Created 06-03-2016 02:06 PM
Hi, I'm running the Hortonworks sandbox 2.4 which comes with Spark 1.6.0. Trying to run a sample spark program and I'm able to submit it successfully with spark-submit. As I need to use this spark jar file in an external application, trying to use the "java -jar" command to achieve the same output as in spark-submit.
I'm using maven to build and used the maven shade plugin to build a fat jar as I was facing issues with the class not found exception earlier for the dependencies "spark-core_2.10" & "spark-yarn_2.10" artifacts. Now those issues are resolved.
However, the jar file is referring to the yarn-default.xml that comes with the dependencies inside the fat jar and not using the yarn-site.xml present in the Hortonworks sandbox. This is causing issues as below as it is not able to copy the file into hdfs.
java.io.FileNotFoundException: File file:/tmp/spark-1b318406-c7a1-4a94-9605- d6a46f0170d4/__spark_conf__5199620712586647591.zip does not exist
How can I make this jar file point to the Hortonworks sandbox settings from this default ones? If I don't build the fat jar, it was throwing the exception as below for a sample.
Exception in thread "main" java.lang.NoClassDefFoundError: org/apache/spark/api/java/function/Function
Created 06-03-2016 02:47 PM
Hello @Pradeep K
Have you tried setting this environment variable on the target environment where you are running Spark job? The "yarn-site.xml" is typically located here in this conf directory.
We recommend that you set HADOOP_CONF_DIR to the appropriate directory; for example:
export HADOOP_CONF_DIR=/etc/hadoop/conf
In addition, make sure you configure "spark-defaults.conf" via Ambari under Spark service "Config" tab (or directly in $SPARK_HOME/conf if you are not running with Ambari). More instructions here:
spark-defaults.conf
Edit the spark-defaults.conf
file in the Spark client /conf
directory. Make sure the following values are specified, including hostname and port. (Note: if you installed the tech preview, these will already be in the file.) For example:
spark.yarn.historyServer.address c6401.ambari.apache.org:18080 spark.history.ui.port 18080 spark.yarn.services org.apache.spark.deploy.yarn.history.YarnHistoryService spark.driver.extraJavaOptions -Dhdp.version=2.3.0.0-2800 spark.history.provider org.apache.spark.deploy.yarn.history.YarnHistoryProvider spark.yarn.am.extraJavaOptions -Dhdp.version=2.3.0.0-2800
Created 06-06-2016 05:42 AM
Hello @Paul Hargis
I provided the below properties and gave a try. Similar error persists. The problem is the JAR file is referring to the yarn-default.xml that is embedded within the JAR which was downloaded by maven when building the fat jar. It is supposed to refer to yarn-site.xml and other files on the sandbox for things to work.
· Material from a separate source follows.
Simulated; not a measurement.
{"formula": "TiMnAl6", "space_group": "P4/mmm", "property": "orbital make-up of the electronic states", "method": {"name": "r²SCAN, with Löwdin's projections of the states", "program": "our DFT code", "known_error": "In our tests on 61 crystals, our DFT code and VASP agreed within 0.05 eV on a centre and 1 point on a share nine times in ten, but another choice of orbitals often changes a share by 10 to 60% of itself, and typically moves a centre by 0.1 eV, or by 0.3 for an early metal's d and 0.7 for a metal's p."}, "notes": ["Our DFT code projects the states on free atoms' orbitals, made orthogonal by Löwdin's method, and our own script averages over energy, so counts and shares are approximate.", "A shell's centre is the mean energy of the middle 80% of its filled states, over all its element's atoms, and its marks are the means around their 10% and 90% points. Its count includes its share of the bonds, so a formally empty shell has one too.", "Energies are from the Fermi level, and states are counted down to −12 eV, or −17 for Ti 3d and Al 3p. A shell may have gaps between its marks, so its centre is a mean and needn't be a level. Weight in a distant band can pull a mark far out, and the centre too.", "Densities of states are of both spins, and are converged to about 5%, except beside narrow peaks and in dips. Those at the Fermi level are averaged over about 0.1 eV, so beside a steep edge they take in its tail.", "The rest of the states lies in shells that aren't named, such as most elements' outer s, or in no orbital, as between the atoms. Most metals' empty p shells aren't projected on, so their neighbours' counts and shares take in part of that weight.", "The remaining notes are on the crystal's structure and ground state.", "r²SCAN can give a metal moments that are too large, or that the real one lacks, and can choose the wrong order."], "structure": {"cell": {"a": 3.811, "c": 8.181}, "sites": [["Ti", "1a", 0, 0, 0], ["Mn", "1d", 0.5, 0.5, 0.5], ["Al", "1b", 0, 0, 0.5], ["Al", "1c", 0.5, 0.5, 0], ["Al", "4i", 0, 0.5, 0.2574]], "relaxed_in": "r²SCAN", "starting_structure": "a guess, made by putting other elements into another crystal's structure, and relaxing or resizing it with learned potentials"}, "values": {"filled_shells": {"Ti 3d": {"electrons_per_atom": 3.2, "centre_eV": -1.67, "lower_mark_eV": -4.5, "upper_mark_eV": -0.4}, "Mn 3d": {"electrons_per_atom": 5.9, "centre_eV": -2.3, "lower_mark_eV": -4.1, "upper_mark_eV": -0.7}, "Al 3p": {"electrons_per_atom": 2.2, "centre_eV": -4.1, "lower_mark_eV": -8.4, "upper_mark_eV": -1.1}}, "states_at_the_fermi_level_per_eV_per_atom": 0.27, "mean_states_per_eV_per_atom_in_ranges_from_the_fermi_level": {"−1.5 to 0 eV": 0.47, "−0.3 to 0 eV": 0.32, "0 to 0.3 eV": 0.21, "0 to 1.5 eV": 0.48}, "shares_at_the_fermi_level_percent": {"Ti 3d": 38, "Mn 3d": 30, "Al 3p": 24, "the rest": 9}, "states_at_the_fermi_level_per_eV_per_atom_of_its_element": {"Ti 3d": 0.83, "Mn 3d": 0.65, "Al 3p": 0.086}}, "ground_state": {"method": "r²SCAN", "program": "our DFT code", "energy_above_hull_meV_per_atom": 0, "magnetic_order": "antiferromagnetic"}, "notes_on_the_results": {"notes": ["Within 1.5 eV of the Fermi level the density of states, per eV and atom and averaged over about 0.1 eV, is highest (0.87) at +1.40 eV. Within 1.5 eV of the Fermi level it is lowest (0.17) at +0.25 eV."]}, "run_times": {"this_property": ["Our DFT code, r²SCAN single point with density of states (16 atoms, 243 k-points, 1,156-point k-mesh for the density of states, spin-polarised): 21 s on 16 vCPUs (AMD EPYC)."]}}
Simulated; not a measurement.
{"formula": "Ca3SiO", "space_group": "Imma", "property": "orbital make-up of the electronic states", "method": {"name": "r²SCAN, with Löwdin's projections of the states", "program": "our DFT code", "known_error": "In our tests on 61 crystals, our DFT code and VASP agreed within 0.05 eV on a centre and 1 point on a share nine times in ten, but another choice of orbitals often changes a share by 10 to 60% of itself, and typically moves a centre by 0.1 eV, or by 0.3 for an early metal's d and 0.7 for a metal's p."}, "notes": ["Our DFT code projects the states on free atoms' orbitals, made orthogonal by Löwdin's method, and our own script averages over energy, so counts and shares are approximate.", "A shell's centre is the mean energy of the middle 80% of its filled states, over all its element's atoms, and its marks are the means around their 10% and 90% points. Its count includes its share of the bonds, so a formally empty shell has one too.", "What a shell has below the lowest energy that is counted, as in the 2s bands of N, O and F, is left out, so its count can be short.", "Energies are from the valence-band top, and states are counted down to −12 eV. A shell may have gaps between its marks, so its centre is a mean and needn't be a level. Weight in a distant band can pull a mark far out, and the centre too.", "The shares of the highest filled and the lowest empty state are means over any states that are degenerate with them. Those within 0.3 eV can differ, since a flatter band nearby can outweigh that state.", "The rest of the states lies in shells that aren't named, such as most elements' outer s, or in no orbital, as between the atoms. Most metals' empty p shells aren't projected on, so their neighbours' counts and shares take in part of that weight.", "The empty d shell of Ca is projected on for the shares, and not for the counts.", "The d shell of Ca is wide enough to take in part of the neighbours' states, so its weight in the filled states can be too high.", "The remaining notes are on the crystal's structure and ground state.", "A measured crystal that otherwise matches it is reported with a distortion to a lower symmetry, which the calculated one lacks."], "caution": "The crystal's structure or ground state is in some doubt; see the notes after the results.", "structure": {"cell": {"a": 6.637, "b": 9.388, "c": 6.66}, "sites": [["Ca", "4e", 0, 0.25, 0.0368], ["Ca", "8g", 0.25, 0.5185, 0.25], ["Si", "4e", 0, 0.25, 0.5011], ["O", "4a", 0, 0, 0]], "relaxed_in": "r²SCAN", "starting_structure": "a calculated one from the Materials Project"}, "values": {"filled_shells": {"Si 3p": {"electrons_per_atom": 4.4, "centre_eV": -1.48, "lower_mark_eV": -2.3, "upper_mark_eV": -0.8}, "O 2p": {"electrons_per_atom": 5.4, "centre_eV": -4.98, "lower_mark_eV": -5.5, "upper_mark_eV": -4.5}}, "shares_within_0.3_eV_of_the_valence_band_top_percent": {"Si 3p": 75, "Ca 3d": 18, "O 2p": 1, "the rest": 5}, "shares_within_0.3_eV_of_the_conduction_band_bottom_percent": {"Ca 3d": 80, "Si 3p": 8, "the rest": 12}, "shares_of_the_highest_filled_state_percent": {"Si 3p": 90, "Ca 3d": 3, "O 2p": 2, "the rest": 4}, "shares_of_the_lowest_empty_state_percent": {"Ca 3d": 87, "the rest": 13}}, "ground_state": {"method": "r²SCAN", "program": "our DFT code", "energy_above_hull_meV_per_atom": 0, "magnetic_order": "none"}, "notes_on_the_results": {"notes": ["The remaining notes are on the crystal's structure and ground state.", "In r²SCAN, a gap as narrow as this crystal's is often half the real one, or less."]}, "run_times": {"this_property": ["Our DFT code, r²SCAN single point with density of states, 2 runs (10 atoms, 6×6×6 k-mesh, 10×10×10 k-mesh for the density of states): 8 to 20 s each on 16 vCPUs.", "Of these, the runs added for the analysis of the shells used 2.1 vCPU-minutes.", "Of these, the runs added for the analysis of the band edges used 5.3 vCPU-minutes."]}}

The goal is to deploy and initiate this JAR through Spring Cloud Data flow. I'm exploring in that area as well if there is some option to override these properties.
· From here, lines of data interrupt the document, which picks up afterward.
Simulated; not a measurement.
{"formula": "LaRuIrB2", "space_group": "I-4m2", "property": "electric field gradients and quadrupole couplings", "method": {"name": "r²SCAN", "program": "our DFT code", "known_error": "In our tests on 74 crystals, 83 quadrupole couplings of various elements lay typically 10% from the measured ones, and within 25% four times in five, though small ones can be far off."}, "notes": ["The gradients are for atoms at rest. Vzz is the tensor's principal value of largest size. A coupling is the size of eQVzz/h, for the isotope's tabulated quadrupole moment Q (Stone, IAEA, INDC(NDS)-0833, 2021). The gradients are calculated with harder PAW data than usual, which can change the gradients at elements other than Ir by about a tenth.", "Spin–orbit coupling is left out, which can move the gradients at and beside Ir. In our tests it moved some heavy elements' by next to nothing, and Bi's in Bi₂Se₃ by over half.", "The gradient at Ir is less sure than the known error says. In our repeats of gradients over 0.3 × 10²¹ V/m² that passed our other checks, our DFT code's and VASP's sizes differed by over a quarter at 17 of 48 sites of Ni and 12 of 44 of Ir, against 4% of all others."], "caution": "Some of these results are doubtful; see the notes after them.", "structure": {"cell": {"a": 3.949, "c": 10.14}, "sites": [["La", "2a", 0, 0, 0], ["Ru", "2c", 0, 0.5, 0.25], ["Ir", "2d", 0, 0.5, 0.75], ["B", "4e", 0, 0, 0.3264]], "relaxed_in": "r²SCAN", "starting_structure": "a calculated one from the Alexandria database"}, "values": {"sites": {"La": {"Vzz_1e21_V_per_m2": -22.3, "asymmetry": 0.0, "isotope": "139La", "quadrupole_coupling_size_MHz": 111, "highest_NQR_line_MHz": 23.8}, "Ru": {"Vzz_1e21_V_per_m2": 14.8, "asymmetry": 0.0, "isotope": "101Ru", "quadrupole_coupling_size_MHz": 165, "highest_NQR_line_MHz": 49.4}, "B": {"Vzz_1e21_V_per_m2": 1.27, "asymmetry": 0.04, "isotope": "11B", "quadrupole_coupling_size_MHz": 1.25, "highest_NQR_line_MHz": 0.625}}}, "ground_state": {"method": "r²SCAN", "program": "our DFT code", "energy_above_hull_meV_per_atom": 36, "magnetic_order": "none"}, "notes_on_the_results": {"notes": ["By Löwdin's projections, Ir's d orbitals hold 7.81 electrons, and dxy + dx²−y² − (dxz + dyz)/2 − dz² is −0.29, with z along the axis of Vzz. These counts move charge from anions to cations, so they compare only between sites with like neighbours, and to about 0.03 electron. A positive imbalance makes Vzz more positive, but uneven p orbitals, which aren't counted, often outweigh it.", "At La, Ru and B, a coarser mesh of k-points may change the gradient by up to a quarter, or by 0.04 × 10²¹ V/m² where it is small."]}, "run_times": {"this_property": ["Our DFT code, r²SCAN single point with electric field gradients, 2 runs (5 atoms, 800 eV cutoff): 56 s (2,304 k-points) and 2.2 min (5,400 k-points) on 4 vCPUs (AMD EPYC).", "Our DFT code, r²SCAN single point (5 atoms, 1,125 k-points): 15 s on 4 vCPUs (AMD EPYC).", "Together these used 14 vCPU-minutes."]}}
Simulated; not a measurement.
{"formula": "Ba2LaPt", "space_group": "Amm2", "property": "plasma frequency and Fermi velocity", "method": {"name": "r²SCAN+rVV10", "program": "The DFT code and BoltzTraP2 26.3.1", "known_error": "In our tests on 28 metals, its plasma frequencies missed the measured ones by 13% in the median and were mostly too high, most of all in the magnets Fe and FeSn, at 1.7 and 2.6 times the measured."}, "notes": ["BoltzTraP2 interpolated the bands from 570 irreducible k-points. The sums over the Fermi surface are at 300 K, without spin–orbit coupling. The plasma frequency is Drude's, unscreened. All electrons are taken to have one mean free path λ, which isn't calculated. Correlations that make electrons heavier are left out.", "These are the figures of the magnetic order that is given, and can change much with that order."], "caution": "The crystal's structure or ground state is in some doubt; see the notes after the results.", "structure": {"cell": {"a": 4.009, "b": 4.313, "c": 19.721}, "sites": [["Ba", "2a", 0, 0, 0], ["Ba", "2b", 0.5, 0, 0.3112], ["La", "2a", 0, 0, 0.6594], ["Pt", "2b", 0.5, 0, 0.1443]], "relaxed_in": "r²SCAN+rVV10", "starting_structure": "a calculated one from the Alexandria database"}, "values": {"plasma_frequency_eV": 2.14, "rms_fermi_velocity_1e5_m_per_s": 3.05, "resistivity_times_mean_free_path_1e-16_ohm_m2": 35.7, "lowest_plasma_frequency_eV": 1.9, "highest_plasma_frequency_eV": 2.38, "resistivity_times_mean_free_path_along_best_axis_1e-16_ohm_m2": 29.0, "resistivity_times_mean_free_path_along_worst_axis_1e-16_ohm_m2": 45.3, "spin_polarisation_of_current_percent": -1}, "ground_state": {"method": "r²SCAN+rVV10", "program": "dft", "energy_above_hull_meV_per_atom": 97, "magnetic_order": "ferromagnetic", "kind_of_order_is_decided_in_this_method": false}, "notes_on_the_results": {"notes": ["The plasma frequency is 2.38 eV along b, 2.11 along a and 1.90 along c, with a root mean square of 2.14.", "The resistivity times λ is 29.0 × 10⁻¹⁶ Ω m² along b, 36.3 along a and 45.3 along c, with a harmonic mean of 35.7.", "The mean plasma frequency is 1.50 eV for the majority spin and 1.52 eV for the minority spin, which add in squares. In these sums the two spins have 0.38 and 0.43 states per eV and atom, with root-mean-square velocities of 3.13 and 2.97 × 10⁵ m/s. With one relaxation time, the current's spin polarisation is 1%, in favour of the minority spin.", "The remaining notes are on the crystal's structure and ground state.", "Another structure of this formula, one from Alexandria in space group P4/nmm, lies 74 meV per atom below the crystal.", "The magnetic order is undecided, since a rougher run with opposed spins, which are slight within the atomic spheres, ended near or below parallel spins and wasn't followed up. DFT often gives a metal weak moments that the real one lacks, so this one's may not be real."]}, "run_times": {"this_property": ["r²SCAN+rVV10 single point with band energies, 5 runs (4 atoms, 1,248 k-points, spin-polarised): from 98 s (bands at 320 k-points) to 2.2 min (bands at 216 k-points) on 16 vCPUs (Intel Xeon), summing to 9.3 min.", "BoltzTraP2, band interpolation and Boltzmann transport, 3 runs (4 atoms, 10 bands): from 3 s (96 irreducible k-points) to 5 s (570 irreducible k-points) on 4 vCPUs (AMD EPYC), summing to 12 s.", "Together these used 2.5 vCPU-hours."]}}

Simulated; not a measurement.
{"formula": "MgNiW2O8", "space_group": "P1", "property": "band gap", "method": {"name": "HSE06, without phonons or spin–orbit coupling, but for the values that name the coupling", "program": "dft", "known_error": "In our tests on 44 magnetic insulators of 3d metals, HSE06 missed the measured gap, mostly an edge of absorption, by 0.7 eV on average, and was usually too wide."}, "notes": ["Whether the gap is direct is judged in the zone of the magnetic cell, which is twice as large as the crystal's primitive cell and folds its bands.", "Excitations within a partly filled d shell can absorb light far below this gap.", "That is with the moments along c, and is only an estimate, since a magnet's band edges may be other states in the two methods.", "The remaining notes are on the crystal's structure and ground state.", "r²SCAN+U can choose the wrong magnetic order, or give one to a crystal that really has none."], "caution": "The crystal's structure or ground state is in some doubt; see the notes after the results.", "values": {"band_gap_eV": 4.67, "gap_type": "indirect", "least_direct_gap_eV": 4.72, "band_gap_with_spin_orbit_eV": 4.61, "sizes_of_the_largest_moments_within_atomic_spheres_μB": {"Ni": 1.72}}, "structure": {"cell": {"a": 4.919, "b": 5.709, "c": 5.769, "alpha": 69.64, "beta": 88.72, "gamma": 64.58}, "sites": [["Mg", "1a", 0, 0, 0], ["Ni", "1a", 0.5245, 0.9607, 0.6961], ["W", "1a", 0.2961, 0.426, 0.0394], ["W", "1a", 0.7614, 0.482, 0.3871], ["O", "1a", 0.1976, 0.2509, 0.3762], ["O", "1a", 0.2597, 0.2039, 0.8978], ["O", "1a", 0.2964, 0.7228, 0.7941], ["O", "1a", 0.3588, 0.6677, 0.2501], ["O", "1a", 0.7044, 0.2381, 0.1619], ["O", "1a", 0.7483, 0.2008, 0.653], ["O", "1a", 0.7751, 0.7057, 0.5234], ["O", "1a", 0.8587, 0.6876, 0.0411]], "relaxed_in": "r²SCAN+U (U = 2.4 eV on Ni and 3 eV on W)", "starting_structure": "a calculated one from the Materials Project"}, "ground_state": {"method": "r²SCAN+U", "program": "dft", "energy_above_hull_meV_per_atom": 52, "band_gap_eV": 3.75, "band_gap_with_spin_orbit_eV": 3.69, "magnetic_order": "antiferromagnetic"}, "notes_on_the_results": {"notes": ["The gap with spin–orbit coupling is HSE06's, less the 0.06 eV that the coupling takes from the gap in r²SCAN+U on this structure.", "The remaining notes are on the crystal's structure and ground state.", "Learned potentials relaxed some other structures of this formula and put them higher, and DFT didn't calculate them, so one may still be lower."]}, "run_times": {"this_property": ["HSE06 single point with band energies (24 atoms, 24 k-points, bands at 7 k-points, spin-polarised): 2.5 min on 16 vCPUs (AMD EPYC)."]}}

Created 06-06-2016 02:29 PM
Okay, then have you tried copying the target file "yarn-site.xml" into the "src/main/resources" directory and then rebuilding the jar? This is the directory where maven will typically look for config files to be packaged with the fat jar. Granted, it is not a wonderful solution because it means each jar is already "targeted" for a given system (or cluster), but this is sometimes what is required.
Please note: yarn-default.xml and yarn-site.xml are both read by Hadoop YARN daemons, with yarn-default.xml denoting the defaults and yarn-site.xml representing custom configuration values that override those in yarn-default.xml.